Do you think being more active education-wise will make a student want to learn more?

What are the greatest successes of YCS in the past 2 years? Where did you expect the district to be by this point in its short life? What are the fastest, most significant changes YCS can implement in the next 2 years? What changes would you advocate for?

What is the current climate at YCS for LGBT students, and what policies/support/training is in place of should be in place to ensure support for these students?

LGBT youth, especially transgender youth and LGBT youth of color are even more at risk for becoming part of the school-to-prison pipeline and for mental health problems, including suicide. What are concrete things you will do as board members to reduce these numbers in YCS students? An example is allowing transgender students to use the bathroom that aligns with their gender identity.

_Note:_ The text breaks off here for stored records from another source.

Calculated properties

Within r2SCAN meta-GGA, SrHfIr2Al (space group I-4m2) is found to have an electronic density of states near the Fermi level (within about 0.4 eV) of 0.488 states/eV per atom.
Within r2SCAN meta-GGA, the (10-10) surface of Rb2NaRhCl6 (space group P-3m1) (12.0 Å film) is found to have an ionization potential (IP) of 5.61 eV.
Within HSE06 hybrid DFT, ScNbPt2Sn2 (space group Pmn21) is found to have a calculated E_gap of 0.91 eV.
The W_In defect in rock-salt indium monophosphide (on 1 of 16 sublattice sites) was studied in PET-OMAD-S (machine-learned potential), where its energy of substitution equals 0.49 eV.
Within DFT (PBEsol), B substituting for Si (site 1 of 4) in WMoSi4C6 (space group P3m1) (1 in 16) is found to have an energy of substitution of 1.59 eV.
Within r2SCAN+rVV10, the V_Ir[0] defect in Ca2Ir3Si (space group R-3m) (24-atom supercell, referenced to the pure elements) is found to have a formation enthalpy of 1.46 eV.
Within DFT (PBEsol), the P_Se defect (site 2 of 6) in Cd4SiSe6 (space group Cc) (on 1 of 24 sublattice sites) is found to have a calculated largest energy gap near the Fermi level of 0.580 eV and a calculated E_gap (HOMO-LUMO) of 0.000 eV. In the lab, undoped Cd4SiSe6 (Cc) shows a band gap of 1.74 eV (single crystal, direct, photocurrent quantum yield spectra).
A (110) slab of TaCu2Al (space group P4/mmm) (6.1 Å slab) was studied in r2SCAN meta-GGA, where its E_surf equals 2.01 J m⁻².
Within r2SCAN meta-GGA, a neutral Pt vacancy in Pt2NiGa (space group P4/mmm) (32-atom cell) is found to have an electronic density of states near the Fermi level (within about 0.4 eV) of 0.790 states/eV per atom.
The Mg_Ta[0] defect in Mg3TaIr4 (space group P4/mmm) (32-atom supercell, referenced to the pure elements) was studied in PET-OMat-S (machine-learned potential), where its formation enthalpy equals 1.64 eV.
Within r2SCAN meta-GGA, a (100) slab of ordered In0.5Al0.5Sb (space group P-4m2) (11.2 Å slab) is found to have an E_surf of 0.54 J m⁻².
Within HSE06 hybrid DFT, a (11-20) slab of TlAsTe2 (space group R3m) (8.3 Å slab) is found to have a calculated E_g^dir of 1.456 eV.
As substituting for Te in Mg3Se2Te (space group Cc) (1 in 8) was studied in HSE06 hybrid DFT, where its a-axis length equals 7.479 Å, its cell parameter along the b axis equals 13.00 Å, its c equals 7.409 Å, its average distance from the dopant site to its 4 nearest neighbors equals 2.659 Å and its relative variation of the volume per atom equals -0.757 %.
Within mBEEF, a (100) slab of Pt2Al (space group Pnma) (5.4 Å slab) (remark: doubtful: it includes the strain energy of another functional's geometry) is found to have an E_surf of 1.85 J m⁻².
Within PET-OMat-S (machine-learned potential), Pt3Ag2 (space group R-3m) is found to have an incompressibility of 171 GPa.
Within r2SCAN meta-GGA, the Sn_Ni[0] defect (site 3 of 4) in La3Ni8Sn (space group Cm) (36-atom supercell, referenced to the pure elements) is found to have a formation enthalpy of 0.29 eV.
Within HSE06+D3(BJ), the I_S defect (site 1 of 3) in titanium trisulphide (space group P21/m) (x_I = 16.7%) is found to have a calculated E_gap (HOMO-LUMO) of 0.000 eV.
The Ca_Rb defect in CsRbOsO4 (space group I-4) (on 1 of 4 sublattice sites) was studied in HSE06 hybrid DFT (remark: doubtful: it includes the strain energy of another functional's geometry), where its energy of substitution equals -1.48 eV.
The In_Zr[0] defect (14-fold site) in Zr6MnIn2 (space group P-62m) (27-atom supercell, referenced to the pure elements) was studied in r2SCAN+rVV10, where its formation enthalpy equals -0.04 eV.
CeIrSb (space group Pnma) was studied in DFT (PBEsol), where its atomic volume equals 21.3 Å³ per atom.
Within r2SCAN meta-GGA, Sc5AgS8 (space group I-4m2) is found to have an a-axis length of 7.589 Å and a c of 10.73 Å.
A (001) slab of ErSnGe (space group Cmcm) (4.0 Å slab) was studied in DFT (PBEsol), where its average nearest-neighbor distance ⟨d_NN⟩ equals 2.802 Å, its slab thickness between the outermost nuclei equals 2.420 Å and its shortest nearest-neighbor distance equals 2.596 Å.
Lu substituting for Ti in rock-salt TiC (space group Fm-3m) (1 in 16) was studied in r2SCAN meta-GGA, where its energy of substitution equals 2.12 eV.
Within rSCAN, BiSbSTe2 (space group Cm) (remark: doubtful: it includes the strain energy of another functional's geometry) is found to have an enthalpy of formation of -0.20 eV atom⁻¹.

Computed values

| compound | case | functional | remark | result |
|---|---|---|---|---|
| α-cristobalite SiO2(101) with 4.9 Q3 silanols (single Si-OH) per nm² | reaction O-SiMe2(NMe2)* + NH2 → O-SiMe2(NMeCH2)* + NH3 (hydrogen abstraction by a radical; following O-H* + SiMe2(NMe2)2 → O-SiMe2(NMe2)* + HNMe2; the grafted Si is bonded to one O of the surface), 1.63 nm² cell | r²SCAN+rVV10 | - | zero-point correction to the activation barrier (from the adsorbed state) -0.07 eV; zero-point correction to the transition-state energy (relative to the separated reactants) -0.02 eV; zero-point correction to the adsorption energy before reaction 0.05 eV; zero-point correction to the reaction energy (from the separated reactants to the separated products) 0.03 eV |
| amorphous-phase Al2O3, θ(F) = 7.2 nm⁻² | ligand transfer F* + Hhfac → hfac* + HF, which hands hfac to a top Al atom (originally bonded to 2 O and 2 F), 1.11 nm² cell | r²SCAN+rVV10 | one patch of a glass that a learned potential made; the surface is metastable, as it has a lower form | zero-point correction to the activation barrier (from the adsorbed state) -0.04 eV; zero-point correction to the transition-state energy (relative to the separated reactants) 0.01 eV; zero-point correction to the adsorption energy before reaction 0.05 eV; zero-point correction to the reaction energy (from the separated reactants to the separated products) -0.07 eV |
| Si(111) covered by 1 ML Cl (one per top Si atom) | etch step F(g) → F (on its neighbour Si), with the surface's Si-Si parted (the first reaction of F• near the Si-Si back bond of (*Si)2SiCl2; once the site has reacted with 1 Cl2), 1.15 nm² cell | r²SCAN+rVV10 | an adsorbed atom starts beneath the surface; includes the strain of a crowded layer; its electronic state is in doubt; the etchant has already bound at the start; the saddle may be that of another motion | zero-point correction to the activation barrier (from the start of the path) -0.04 eV; zero-point correction to the transition-state energy (relative to the separated reactants) 0.02 eV |
| 2×1-reconstructed Si0.5Ge0.5(100) surface, one H per dimer atom | etch step (*Ge)2GeF2 + HF(g) → (*Ge)GeF3 + *GeH (HF breaking the Ge-Ge back bond; once the site has reacted with 1 HF), 1.22 nm² cell | r²SCAN+rVV10 | one random arrangement of the alloy | zero-point correction to the activation barrier (from the adsorbed state) -0.15 eV; zero-point correction to the transition-state energy (relative to the separated reactants) -0.07 eV; zero-point correction to the adsorption energy before reaction 0.08 eV; zero-point correction to the reaction energy (from the separated reactants to the product) 0.01 eV |
| otherwise H-covered Ge(110) | reaction SiH3Cl(g) → SiH3* + Cl* (dissociative adsorption) at two bonded surface atoms (bare Ge and bare Ge), 1.36 nm² cell | r²SCAN+rVV10 | - | zero-point correction to the activation barrier (from the adsorbed state) -0.01 eV; zero-point correction to the transition-state energy (relative to the separated reactants) 0.01 eV; zero-point correction to the adsorption energy before reaction 0.02 eV; zero-point correction to the reaction energy (from the separated reactants to the product) 0.02 eV |
| β-Si3N4(0001) with 6.0 NH2 and 6.0 NH per nm² | reaction N-H* + GaMe3 → N-GaMe2* + CH4 (first ligand exchange), 1.50 nm² cell | r²SCAN+rVV10 | - | zero-point correction to the activation barrier (from the adsorbed state) -0.13 eV; zero-point correction to the transition-state energy (relative to the separated reactants) -0.04 eV; zero-point correction to the adsorption energy before reaction 0.09 eV; zero-point correction to the reaction energy (from the separated reactants to the separated products) 0.02 eV |
| fluorinated (10-10) facet of wurtzite-phase ZnO carrying 11.9 F per square nanometre | ligand transfer F* + AlCl3 → Cl* + AlFCl2, which hands Cl to a top Zn atom (originally bonded to 4 F and 1 O), 1.34 nm² cell | r²SCAN+rVV10 | other bonds change too; the surface is metastable, as it has a lower form | zero-point correction to the activation barrier (from an intermediate) 0.02 eV; zero-point correction to the transition-state energy (relative to the separated reactants) 0.05 eV; zero-point correction to the reaction energy (from the separated reactants to the separated products) 0.00 eV |
| bare 4H-SiC(11-20) | etch step CH3F(g) → CH3 (on 1 Si) + F (on 1 Si) (CH3F breaking its C-F bond), 1.07 nm² cell | r²SCAN+rVV10 | - | zero-point correction to the activation barrier (from the adsorbed state) -0.12 eV; zero-point correction to the transition-state energy (relative to the separated reactants) -0.07 eV; zero-point correction to the adsorption energy before reaction 0.06 eV |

How will you evaluate [school] start times? Research supports even later start times. Right now, elementary students are getting picked up before 7 am!

Many of us have concluded that a majority in state government are actively working to damage and eventually destroy public education, in favor of privatization of schools. Is there a point where there is a role of school boards to join with other boards and community allies, as well as teachers and students, to say “no” to damaging policies and defunding from Lansing?

As a member of the board, has the topic of flexible schedules come up, in order to make it easier for students to come to school if they have jobs so they can support their family?

If you could do 1 thing to attract back some of the 50% of students in the YCS district who don’t currently attend YCS, what would you do?

How do you plan to use students at Concordia [University], Washtenaw [Community College], EMU and the U of M as resources for low test scores and the achievement gap for students at YCS, as well as Ypsilanti’s non-profit and self-help organizations?

Do you think the policies enforced in the schools are fair, such as behavior-wise? If not, how would you change them so that students won’t miss too much school?

Running for school board for each of you represents either bumping up to or maintaining a high level of investment in YCS. This district could use that level of investment from all four of you. If you are not elected to the board, what is something you see yourself doing to add to or to replace your current investment in YCS?

We need more help in the schools. Erickson is a wreck.

What are the short-term and long-term solutions for Ypsi schools?

Why shouldn’t we consolidate with other schools in the county?

How do you plan to deal with the naturally rising costs and the fact that it is unlikely that the state will come up with more money?

To Mark Wilde: How have the processes of an extra-curricular robotics program informed or prepared our schools for a successful and engaging STEM curriculum?

What do you believe are the root causes affecting the school district and how do you see the board addressing these issues?

What should the district do with vacant school buildings? If you’re in favor of renting/selling them, so you have any preference on the types of groups to sell to?

The state of Michigan just enacted a law to return 3rd graders who are not reading at grade level. 60% of YCS third graders were “not proficient” on the 2016 M-STEP. How should YCS respond/prepare for mass retention?